Work instruction: List the three points that the passage on Turner's NEWMAN introduces with the word "Granted".

Supplied passage:
====
--(4) These
are the opening words in Charles Dickens's 1854 novel, HARD TIMES.
See
Oxford University
Press World's Classics 1989 Pocket Book edition by Paul Schlicke, p. 1.
Dr Turner also floats hypotheses
and speculations not obviously (to a non-academic reader)
connected to Tractarian
facts. Granted, all his speculations seem designed to offer
alternatives to the supernatural.
Granted, he anchors his musings in cited authorities and
research. Granted, he invites
readers to do further reading or research into areas only
sketchily linked to Newman's
age by Turner. Might, nonetheless, the speculative one tenth of
Turner's NEWMAN be
either unconscious popularizing or, more charitably and plausibly, be
instead a crafty bait for
his intended secular readers at major research universities?
On the one hand, younger
peers are explicitly invited to rise above at least the grossest,
most tunnel-visioned of
the M'Choakumchildisms which they were taught in graduate school and now
for the first time and as a good secular career choice to take 19th Century
English
religion seriously. On the
other hand, Dr Turner's flights of speculation (sometimes tucked
away in associated end-notes)
may carry a subliminal message to secular academicians.
That is, the fact that dead
white Englishmen were personally sincere about their religion need
not compel living, positivist,
tenure track academicians today personally to believe that the
eminent Victorians were
right in holding their non-provable superstitions.
Again, Turner's peers may
well, in deference to their accepted secular norms and methods,
try to understand whatever
they are writing about as if there is and can be no discoverable
divine intervention in human
affairs. People who see John Henry Newman as a trusted guide
to holiness may, however,
be grateful to Turner if he persuades more such secular scholars
to study Newman, for whatever
his or their reasons. For Newman has lain in meaner
Procrustean beds.
====
Information shown:
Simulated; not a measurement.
{"formula": "HoScO3", "space_group": "Pnma", "property": "refractive index and optical absorption", "method": {"name": "r²SCAN by independent particles, moved to HSE06's gap, without excitons, local fields, phonons or spin–orbit coupling", "program": "our DFT code"}, "notes": ["The 4f electrons of Ho are held in the core, so every transition from or to them is missing, and the real crystal can absorb light below these onsets.", "The onsets share the error of HSE06's gap. In our tests on 19 crystals other than halides to which it gave over 6 eV, HSE06 missed the measured gap, mostly an edge of absorption, by 0.65 eV on average, and was usually too narrow.", "The remaining notes are on the crystal's structure and ground state.", "Ho is calculated as trivalent, with its 4f electrons held in the core, so their moment and levels are left out. Its PAW file is pslibrary's, regenerated with an added f projector that was set by agreement with VASP.", "The gap in r²SCAN is usually too narrow, but the 4f levels that are left out, above all Pr's and Tb's, can really lie inside a wide gap, and make the real one narrower still."], "caution": "The crystal's structure or ground state is in some doubt; see the notes after the results.", "values": {"refractive_index_at_long_wavelengths": 1.99, "electronic_permittivity": 3.96, "refractive_index_at_589_nm": 2.02, "refractive_index_at_589_nm_by_polarisation": {"along a": 2.04, "along b": 1.99, "along c": 2.04}, "birefringence_at_long_wavelengths": 0.05, "birefringence_at_589_nm": 0.053, "abbe_number": 46, "onset_of_direct_absorption_at_1_per_μm_eV": 6.5, "onset_above_band_gap_eV": 0.11, "onset_of_direct_absorption_at_10_per_μm_eV": 6.74, "direct_absorption_at_589_nm_per_μm": 0, "efficiency_of_an_ideal_solar_cell_0.5_μm_thick_by_direct_absorption_percent": 0.0}, "structure": {"cell": {"a": 5.691, "b": 7.894, "c": 5.388}, "sites": [["Ho", "4c", 0.064, 0.25, 0.4789], ["Sc", "4a", 0, 0, 0], ["O", "4c", 0.4416, 0.25, 0.6327], ["O", "8d", 0.1933, 0.5694, 0.6903]], "relaxed_in": "r²SCAN", "starting_structure": "a measured one from the Crystallography Open Database"}, "measured": ["The measured optical gap is 5.95 eV, extrapolated as a direct gap, at an unstated temperature, by spectroscopic ellipsometry, on a film, taken here to be of the form with space group Pnma (Christen et al., Applied Physics Letters, 2006). The calculation holds the 4f electrons of Ho in the core, and so leaves out their levels, which may set a measured gap.", "A measured optical gap includes the effect of vibrations, which usually narrow it, by as much as 1 eV in the widest gaps. The exciton's binding lowers it too, and only some calculations include that. It can lie above a calculated one where the gap is indirect or forbidden, or where it is read from a Tauc plot, which depends on the kind of transition that is assumed."], "ground_state": {"method": "r²SCAN", "program": "our DFT code", "energy_above_hull_meV_per_atom": 21, "magnetic_order_without_4f_moments": "none"}, "notes_on_the_results": {"notes": ["Every transition is moved up by 1.28 eV, which makes the least direct gap 6.40 eV, as in HSE06. That is also its band gap, to within 0.02 eV.", "The transition across r²SCAN's least direct gap, at Γ, is weak: its Kane energy 2|p|²/m is 0.32 eV, as a mean over polarisations (0.97 along a, 0.00 along b and 0.00 along c). The first transition at that point whose mean Kane energy is 1 eV or more lies 0.76 eV higher.", "Some polarisation reaches 1 per μm at 6.43 eV, and at 6.56 eV all of them do, a spread of 0.13 eV. By axis, it is first reached at 6.43 eV along a, 6.56 eV along b and 6.56 eV along c.", "Up to 13 eV, the mean ε₂, smoothed, has peaks of 5.7 at 7.9 eV and 7.0 at 9.9 eV.", "The remaining notes are on the crystal's structure and ground state.", "Only estimates put some other structures of this formula higher, so one may still be lower. They rest on stored DFT results in VASP's r²SCAN, shifted by a fit to the scale of our DFT code's r²SCAN. Only the shift depends on structures that a learned potential relaxed."], "on_the_method": {"known_error": "We have no test with 4f electrons held in the core, and in our tests on 54 other crystals with direct gaps over 1.2 eV, it missed the refractive index measured below the gap by 3% on average."}}, "run_times": {"this_property": ["Our DFT code, HSE06 single point with band energies (20 atoms, 24 k-points, bands at 4 k-points): 65 s on 16 vCPUs (AMD EPYC).", "Our DFT code, r²SCAN single point with independent-particle optics, 2 runs (20 atoms, 72 k-points): 24 s (1 k-point for the optics, 76 empty bands) and 6.2 min (95 empty bands) on 4 vCPUs (AMD EPYC).", "Together these used 44 vCPU-minutes."]}}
====
Output:
- All his speculations seem designed to offer alternatives to the supernatural.
- He anchors his musings in cited authorities and research.
- He invites readers to do further reading or research into areas only sketchily linked to Newman's age by Turner.